Ahh, to give the background and context would take forever. I guess I don't suffer stress well these days and work is inherently full of stress, complications and injustice.
I should be grateful for a decent job with decent pay but I rarely am, I take it all far to seriously but conversely that's probably the main reason I've been relatively successful despite having had little success in my education.
Moaning about it makes me feel even worse, I should be grateful I don't have to work an awful job for peanuts....and so the self loathing begins
It's good to remember to be grateful but I totally get you. I mean, my money/security situation is atrocious atm but I have some 'opportunities', even though they aren't yielding what I need, they are a distraction , at least. I also know that no matter what fortune befalls me, Im the kind of person that will never be satisfied. I think this is the human condition, it's certainly my human condition anyway.
Really feel like just dropping out of everything atm, I feel like shit, don't have the motivation or ambition to even fart and Im trying to hide this from everyone which is eating a gigantic amount of my energy.

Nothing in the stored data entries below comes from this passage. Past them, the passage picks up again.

Relaxed structures: Zr2AgAl

In Zr2AgAl, one Al atom in 8 was replaced by Zn or Tl. All runs used one cell of 32 atoms, in which the atoms and the lattice relaxed.

Zn substituting for Al in Zr2AgAl (P4/mmm), 1 in 8, relaxed in r2SCAN:
{"group": "I4/mmm", "cell": {"a": 8.656, "c": 16.505}, "sites": [["Ag", "4d", 0, 0.5, 0.25], ["Ag", "4e", 0, 0, 0.2494], ["Ag", "8f", 0.25, 0.25, 0.25], ["Al", "2b", 0, 0, 0.5], ["Al", "4c", 0, 0.5, 0], ["Al", "8h", 0.2488, 0.2488, 0.5], ["Zn", "2a", 0, 0, 0], ["Zr", "16n", 0, 0.2488, 0.1211], ["Zr", "16n", 0, 0.2504, 0.3775]]}

Zn substituting for Al in Zr2AgAl (P4/mmm), 1 in 8, relaxed in PBEsol:
{"group": "I4/mmm", "cell": {"a": 8.554, "c": 16.403}, "sites": [["Ag", "4d", 0, 0.5, 0.25], ["Ag", "4e", 0, 0, 0.2496], ["Ag", "8f", 0.25, 0.25, 0.25], ["Al", "2b", 0, 0, 0.5], ["Al", "4c", 0, 0.5, 0], ["Al", "8h", 0.2492, 0.2492, 0.5], ["Zn", "2a", 0, 0, 0], ["Zr", "16n", 0, 0.2487, 0.1218], ["Zr", "16n", 0, 0.2505, 0.377]]}

Tl substituting for Al in Zr2AgAl (P4/mmm), 1 in 8, relaxed in r2SCAN:
{"group": "I4/mmm", "cell": {"a": 8.687, "c": 16.618}, "sites": [["Ag", "4d", 0, 0.5, 0.25], ["Ag", "4e", 0, 0, 0.2493], ["Ag", "8f", 0.25, 0.25, 0.25], ["Al", "2b", 0, 0, 0.5], ["Al", "4c", 0, 0.5, 0], ["Al", "8h", 0.247, 0.247, 0.5], ["Tl", "2a", 0, 0, 0], ["Zr", "16n", 0, 0.2481, 0.3784], ["Zr", "16n", 0, 0.2546, 0.1247]]}

Tl substituting for Al in Zr2AgAl (P4/mmm), 1 in 8, relaxed in PBEsol:
{"group": "I4/mmm", "cell": {"a": 8.588, "c": 16.501}, "sites": [["Ag", "4d", 0, 0.5, 0.25], ["Ag", "4e", 0, 0, 0.2491], ["Ag", "8f", 0.25, 0.25, 0.25], ["Al", "2b", 0, 0, 0.5], ["Al", "4c", 0, 0.5, 0], ["Al", "8h", 0.2471, 0.2471, 0.5], ["Tl", "2a", 0, 0, 0], ["Zr", "16n", 0, 0.2484, 0.3776], ["Zr", "16n", 0, 0.2543, 0.1253]]}

Relaxed point defects in Na6C2O7 (R-3)

Each is one defect in a periodic cell, named by the atoms that it adds and removes. Nearby atoms may have rearranged, and its site needn't be the most stable one. Unless it was free, the lattice is the bulk crystal's, which may come from another functional.

One interstitial He atom (C2HeNa6O7), relaxed in r2SCAN with the lattice free:
16
Lattice="-2.9883 2.4588 6.1381 -3.2028 -2.3048 -6.2866 0.2408 -3.1056 5.6391" pbc="T T T"
O -3.57 -2.327 -2.778
C -2.659 -1.729 -2.068
O -2.981 -0.674 -1.395
Na -1.69 -0.962 0.496
Na -3.509 -3.919 0.971
O -1.239 -3.054 1.403
Na -4.92 -0.459 1.69
He -2.842 -1.391 2.743
Na -0.763 -2.323 3.799
O -4.442 0.274 4.087
Na -2.173 1.137 4.516
Na -3.994 -1.821 4.992
O -5.816 -2.869 5.49
O -2.702 -2.105 6.881
C -3.023 -1.052 7.556
O -2.111 -0.456 8.266
Relaxed structures from a DFT study of a 5-layer stack of BN in Ab Ca Ac Cb Bc stacking; sites lettered from the bottom, anions in capitals

They can include metastable forms, forms that only their symmetry keeps from distorting, and reference structures, such as a clean host or a free molecule. Many lattices were held, and may come from another functional.

A free-standing sheet (5 B and 5 N atoms), relaxed in r2SCAN+rVV10:
10
Lattice="2.1632 -1.2489 0 2.1632 1.2489 0 0 0 27" pbc="T T F"
N 0 0 6.956
B 1.442 0 6.957
B 0 0 10.231
N 2.884 0 10.231
N 0 0 13.5
B 2.884 0 13.5
B 1.442 0 16.762
N 2.884 0 16.762
B 2.884 0 20.05
N 1.442 0 20.052

A free-standing sheet (5 B and 5 N atoms), relaxed in rev-vdW-DF2:
10
Lattice="2.1726 -1.2544 0 2.1726 1.2544 0 0 0 27" pbc="T T F"
N 0 0 6.961
B 1.448 0 6.961
B 0 0 10.23
N 2.897 0 10.23
N 0 0 13.501
B 2.897 0 13.501
B 1.448 0 16.76
N 2.897 0 16.76
N 1.448 0 20.049
B 2.897 0 20.048

A free-standing sheet (5 B and 5 N atoms), relaxed in optB86b-vdW:
10
Lattice="2.1739 -1.2551 0 2.1739 1.2551 0 0 0 27" pbc="T T F"
N 0 0 6.986
B 1.449 0 6.986
B 0 0 10.241
N 2.899 0 10.241
N 0 0 13.501
B 2.899 0 13.501
B 1.449 0 16.749
N 2.899 0 16.748
N 1.449 0 20.024
B 2.899 0 20.023

A free-standing sheet (5 B and 5 N atoms), relaxed in LDA:
10
Lattice="2.156 -1.2447 0 2.156 1.2447 0 0 0 27" pbc="T T F"
N 0 0 7.029
B 1.437 0 7.031
B 0 0 10.254
N 2.875 0 10.254
N 0 0 13.502
B 2.875 0 13.502
B 1.437 0 16.731
N 2.875 0 16.73
N 1.437 0 19.985
B 2.875 0 19.983

Relaxed structures: SrY4Se5

Films of SrY4Se5 were cut with (100) or (110) faces. Each has the bulk's composition, and bare surfaces. Indices refer to the conventional cell of the ordered crystal (C2/m). On the cubic axes of the simpler crystal in which Sr and Y aren't told apart, (100) is of the type {211} and (110) is of the type {321}. The in-plane lattice was held at the bulk's, and all atoms relaxed.

SrY4Se5 (C2/m), relaxed in PBEsol:
{"group": "C2/m", "cell": {"a": 13.551, "b": 4.078, "c": 10.0, "beta": 119.45}, "sites": [["Se", "2c", 0, 0, 0.5], ["Se", "4i", 0.1102, 0.5, 0.8983], ["Se", "4i", 0.2007, 0, 0.31], ["Sr", "2a", 0, 0, 0], ["Y", "4i", 0.0949, 0.5, 0.4024], ["Y", "4i", 0.1977, 0, 0.7856]]}

The (100) surface of SrY4Se5 (C2/m), 11.8 Å film, relaxed in r2SCAN:
20
Lattice="10.1369 0 0 0 4.1286 0 0 0 23.6358" pbc="T T F"
Se 7.057 2.064 5.802
Y 9.705 2.064 6.776
Se 1.501 0 7.374
Y 7.002 0 7.702
Sr 3.347 2.064 8.581
Se 8.41 2.064 9.179
Y 0.018 0 10.011
Se 5.148 0 9.977
Se 1.7 2.064 11.164
Y 6.687 2.064 11.335
Y 3.444 0 12.301
Se 8.43 0 12.472
Y 10.113 2.064 13.625
Se 4.983 2.064 13.659
Se 1.721 0 14.457
Sr 6.783 0 15.055
Y 3.129 2.064 15.934
Se 8.63 2.064 16.262
Y 0.426 0 16.86
Se 3.074 0 17.834

The (100) surface of SrY4Se5 (C2/m), 11.8 Å film, relaxed in PBEsol:
20
Lattice="9.9998 0 0 0 4.0786 0 0 0 23.6358" pbc="T T F"
Se 6.974 2.039 5.857
Y 9.58 2.039 6.822
Se 1.464 0 7.424
Y 6.89 0 7.773
Sr 3.29 2.039 8.633
Se 8.296 2.039 9.191
Se 5.067 0 10.001
Y 0.009 0 10.052
Se 1.685 2.039 11.174
Y 6.599 2.039 11.328
Y 3.395 0 12.308
Se 8.309 0 12.462
Se 4.927 2.039 13.635
Y 9.985 2.039 13.584
Se 1.698 0 14.445
Sr 6.704 0 15.003
Y 3.104 2.039 15.862
Se 8.53 2.039 16.212
Y 0.413 0 16.814
Se 3.019 0 17.779

The (110) surface of SrY4Se5 (C2/m), 7.7 Å film, relaxed in r2SCAN:
20
Lattice="7.1704 0.0015 0 -2.3971 8.9412 0 0 0 19.9774" pbc="T T F"
Se 1.611 1.027 6.456
Y 3.406 5.777 6.905
Se 4.682 3.381 7.243
Sr 5.997 0.685 7.57
Y 0.198 7.695 7.55
Se 1.069 5.005 8.04
Y 2.388 2.548 8.702
Se 4.886 7.053 8.879
Y 5.934 4.485 9.609
Se 3.638 0.067 9.754
Se -0.04 1.841 10.224
Y 2.436 6.365 10.368
Se 3.485 3.798 11.098
Y -1.188 8.301 11.275
Se 0.131 5.844 11.937
Sr 4.771 1.224 12.408
Y 1.002 3.155 12.427
Se 3.689 7.47 12.734
Y 4.964 5.073 13.072
Se 1.987 0.881 13.522

The (110) surface of SrY4Se5 (C2/m), 7.7 Å film, relaxed in PBEsol:
20
Lattice="7.0753 -0.0003 0 -2.3676 8.8227 0 0 0 19.9774" pbc="T T F"
Se 1.597 1.003 6.469
Y 3.399 5.687 6.941
Se 4.637 3.329 7.266
Sr 5.924 0.681 7.628
Y 0.147 7.586 7.628
Se 1.059 4.938 8.022
Y 2.348 2.513 8.73
Se 4.788 6.968 8.915
Y 5.877 4.438 9.615
Se 3.61 0.073 9.759
Se -0.06 1.809 10.218
Y 2.381 6.266 10.362
Se 3.469 3.736 11.062
Y -1.167 8.191 11.247
Se 0.123 5.767 11.955
Sr 4.701 1.201 12.35
Y 1.035 3.119 12.349
Se 3.62 7.375 12.711
Y 4.858 5.017 13.036
Se 1.952 0.879 13.508

Relaxed structures: CrGaO3

The amount of Ge in CrGaO3 was varied, by putting it in place of one Ga atom in cells of 40 and 20 atoms. In each cell the atoms and the lattice relaxed.

Ge substituting for Ga in CrGaO3 (R3c), 12.5% Ge, spin-polarized, relaxed in r2SCAN (VASP):
{"group": "R3", "cell": {"a": 10.035, "c": 13.532}, "sites": [["Cr", "3a", 0, 0, 0.1508], ["Cr", "3a", 0, 0, 0.6466], ["Cr", "9b", 0.0004, 0.4989, 0.6506], ["Cr", "9b", 0.0013, 0.5015, 0.1504], ["Ga", "3a", 0, 0, 0.3554], ["Ga", "9b", 0.0011, 0.5001, 0.8553], ["Ga", "9b", 0.0017, 0.5004, 0.3564], ["Ge", "3a", 0, 0, 0.8504], ["O", "9b", 0.0004, 0.8487, 0.2482], ["O", "9b", 0.0026, 0.6526, 0.7472], ["O", "9b", 0.0027, 0.3519, 0.25], ["O", "9b", 0.0132, 0.1821, 0.0819], ["O", "9b", 0.0151, 0.8297, 0.5821], ["O", "9b", 0.1478, 0.0001, 0.7502], ["O", "9b", 0.1683, 0.4852, 0.0824], ["O", "9b", 0.1718, 0.1599, 0.911]]}

Ge substituting for Ga in CrGaO3 (R3c), 12.5% Ge, spin-polarized, relaxed in PBEsol (Quantum ESPRESSO):
{"group": "R3", "cell": {"a": 10.014, "c": 13.455}, "sites": [["Cr", "3a", 0, 0, 0.1508], ["Cr", "3a", 0, 0, 0.6467], ["Cr", "9b", 0.0002, 0.4988, 0.6506], ["Cr", "9b", 0.0013, 0.5012, 0.1503], ["Ga", "3a", 0, 0, 0.3563], ["Ga", "9b", 0.0011, 0.5002, 0.3573], ["Ga", "9b", 0.0012, 0.5002, 0.8563], ["Ge", "3a", 0, 0, 0.8515], ["O", "9b", 0.0003, 0.6514, 0.7471], ["O", "9b", 0.0004, 0.3506, 0.2494], ["O", "9b", 0.0146, 0.1813, 0.0816], ["O", "9b", 0.0164, 0.8323, 0.5817], ["O", "9b", 0.1493, 0.0024, 0.7494], ["O", "9b", 0.1522, 0.1506, 0.248], ["O", "9b", 0.1663, 0.4841, 0.0821], ["O", "9b", 0.1707, 0.6781, 0.5777]]}

Ge substituting for Ga in CrGaO3 (R3c), 25% Ge, spin-polarized, relaxed in r2SCAN (VASP):
20
Lattice="-2.5146 4.3555 0 2.5146 4.3555 0 0 -2.9036 -9.0395" pbc="T T T"
Cr 0 0 -8.809
O -0.851 1.598 -7.85
O 1.556 2.82 -7.85
O -0.705 4.293 -7.85
Ge 0 5.807 -7.018
Cr 0 2.904 -6.558
O 1.026 1.417 -5.66
O -1.801 2.758 -5.66
O 0.775 4.536 -5.66
Ga 0 0 -4.796
Cr 0 5.807 -4.265
O -0.738 1.332 -3.384
O 1.731 3.05 -3.384
O -0.992 4.329 -3.384
Ga 0 2.904 -2.546
Cr 0 0 -2.042
O 0.777 1.59 -1.106
O -1.526 2.887 -1.106
O 0.749 4.233 -1.106
Ga 0 5.807 -0.361

Ge substituting for Ga in CrGaO3 (R3c), 25% Ge, spin-polarized, relaxed in PBEsol (Quantum ESPRESSO):
20
Lattice="-2.5101 4.3477 0 2.5101 4.3477 0 0 -2.8985 -8.9974" pbc="T T T"
Cr 0 0 -8.777
O -0.816 1.582 -7.817
O 1.548 2.85 -7.817
O -0.732 4.263 -7.817
Ge 0 5.797 -7.003
Cr 0 2.898 -6.534
O 1.014 1.447 -5.62
O -1.764 2.746 -5.62
O 0.75 4.503 -5.62
Ga 0 0 -4.788
Cr 0 5.797 -4.247
O -0.759 1.315 -3.357
O 1.751 3.033 -3.357
O -0.992 4.347 -3.357
Ga 0 2.898 -2.556
Cr 0 0 -2.03
O 0.756 1.581 -1.096
O -1.519 2.903 -1.096
O 0.763 4.212 -1.096
Ga 0 5.797 -0.37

I need to be around people , as they ground me but I am hating the people I'm around atm and finding it so difficult , as I can't express myself for fear or coming across as 'nuts' and it's eating me up inside. I also have maintained contact with someone who I had a fling with and I don't trust him/think we aren't compatible. I've been swinging from complete disdain and fear of him to compassion and love - I don't know what to believe and would go as far as to say that I'm worried that he is fucking with my head, as he said shit like he 'loved me' and is being 'nice' to me but tbh I find it really manipulative for ANYONE to say that without it being in the context of a genuine relationship. Also,
I feel he's not being genuine and maybe trying to settle an old score and even hates me.
Anyway, if thats the case its working, as I've felt rotten since I've been with him and feel bound to keep in contact, as Im doubting myself.
It feels dark and he is a dark and 'cult of myself' person. I don't know what to think any more.
I feel that there are forces of bad at work against me atm, I dont know whether it's me just being melodramatic or whether it's really true.
Scary thing is my intuition is usually right.